ASSIGNMENT: List every name in the email exchange about flattening strings that consists of several capitalized words run together without spaces, such as a function or class name. Give them in order of appearance.

2009/10/20 Anton Muhin <[email protected]>:
> On Tue, Oct 20, 2009 at 10:22 PM,  <[email protected]> wrote:
>> This LGTM but I still thing we should fix ToCString, probably not by
>> flattening.
>
> Any suggestions?  We can write it out flat and start massaging after
> that like calculating needed size in target encoding, etc.  I just
> think it's a bit involved and apparently doesn't buy as a lot.
> Probably I should do a simple thing: patch flattenning into to C
> strings and run it through various perf benchmarks.  If it would save
> us some cycles, it is probably worth effort.  Otherwise I don't feel
> like it's really necessary, but I admit I am just lazy.

I'd like to use WriteToFlat for the cases where we are writing the
whole string, where nulls are allowed and where we are writing a wide
string.  That should be fairly simple and avoids a nasty case that I
think we hit otherwise.  When an existing string is being externalized
the alternatives are:

1) Flatten first
This will cause a flat string to be allocated.  If the string is more
than 8k then the new string is in large object space, ie it cannot be
moved by the GC.  We then copy the entire thing (again) out to an
external buffer and then overwrite the start of the JS string with the
external string object.  We have now doubled the space taken up by the
string, because the large object space buffer can't be freed, but
cannot be used for anything else (no freelists in large object space).
2) Use the StringInputBuffer
Too slow.

SOURCE MATERIAL:

Crystal  Space group  Case  Method  Remark  Result  lab value
Si2CGe  R3m  -1.6% biaxial strain in the (0001) plane  GFN1-xTB (tight binding)  -  volume 16.2 Å³/atom  -
ordered Sb2S1.5Te1.5  C2/m  -  MACE-MPA-0+D3(BJ) (machine-learned potential)  -  energy of formation -0.20 eV/atom  -
Cs2TaNbO6  Pmm2  -  WC  -  volume 17.5 Å³/atom  -
rock-salt BaO  -  -  PBE  -  calculated band gap 2.11 eV  band gap 3.98 eV (NaCl structure, 2 K, direct, at X)
K3TaNb2O9  Cm  -  SevenNet-0 (machine-learned potential)  -  volume 13.5 Å³/atom  -
NaBi2  Fd-3m  -  LDA  -  bulk modulus 36 GPa  -
Co5Ag2Cu  P3m1  biaxially strained by -2.25% in the (0001) plane  EAM (force field)  -  energy relative to the unstrained cell 11.40 meV/atom; mean in-plane stress, positive in tension -6.604 GPa  -
Mn2P2S3Se3  R3  +1% biaxial strain in the (0001) plane  rev-vdW-DF2  -  largest spin moment on one atom 4.158 μB; energy relative to the unstrained cell 1.512 meV/atom; mean in-plane stress, positive in tension 1.191 GPa  unstrained MnPS1.5Se1.5 (alloy, layered rhombohedral, MnPSe3 type, R-3): ordered moment 4.37 μB (for Mn, 15 K, neutron magnetic PDF)
ordered Ge0.25Si0.75  P3m1  -  PBEsol  -  volume 20.6 Å³/atom  -
Cu2WS4  P-42m  biaxially strained by -3% in the (001) plane  PBE+D3(BJ)  -  strain normal to the (001) plane 1.823 %  -
Ta2NbWRu4  P4mm  -  r2SCAN  -  volume 15.6 Å³/atom  -
HfO2  I4/m  -  PBEsol  doubtful  energy of formation -3.53 eV/atom  HfO2 (phase not stated): formation enthalpy -273.6 kcal/mol, or -3.955 eV/atom (298.15 K, combustion calorimetry)
SnSi3C2Ge2  Cm  biaxially strained by -1% in the (010) plane  GFN1-xTB (tight binding)  -  calculated band gap 0.00 eV  -
Cu2In2O5  P63/mmc  -  LAK  -  net moment 0.22 μB/atom  -
MnP-type PtGe  Pnma  -  PBE  -  density of states within about 0.4 eV of the Fermi level 0.289 states/eV per atom  -
AuBiF4  Cmmm  -  PBE+D3(BJ)  -  volume 19.5 Å³/atom  -
B1 MgSe  -  +0.75% strain applied along the [110] axis  PBEsol  -  calculated band gap 1.46 eV  unstrained MgSe (zinc blende, F-43m): band gap 4.05 eV (300 K)
BiSbSTe2  R3m  -  MACE-MPA-0+D3(BJ) (machine-learned potential)  -  elastic constant C44 23.13 GPa; Poisson's ratio (Hill average) 0.268  -
WAs2  C2/m  +3% uniaxial strain along [100]  PBE  -  density of states within about 0.2 eV of the Fermi level 0.459 states/eV per atom; energy relative to the unstrained cell 11.25 meV/atom; uniaxial stress, positive in tension 6.453 GPa  -
BaSrRu2O6  Amm2  -  revTPSS  -  density of states within about 0.2 eV of the Fermi level 0.599 states/eV per atom  -
IrCo2Ni  P4/mmm  -  MACE-MPA-0 (machine-learned potential)  -  volume 12.1 Å³/atom  -
TlGaBi2  P-4m2  on the lattice of InGaBi2  PBE  doubtful  density of states within about 0.2 eV of the Fermi level 0.289 states/eV per atom  -
InGa5P3As3  Pm  uniaxially strained by +3% along [001], zero transverse strain  PBE0@PBE  -  calculated band gap 1.81 eV  -
CdZnIn4O8  F-43m  -  SevenNet-0 (machine-learned potential)  -  longitudinal speed of sound in a polycrystal 5.354 km/s; transverse speed of sound in a polycrystal 2.550 km/s; elastic Debye temperature 355.1 K  -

WORKED SOLUTION: ToCString, WriteToFlat, StringInputBuffer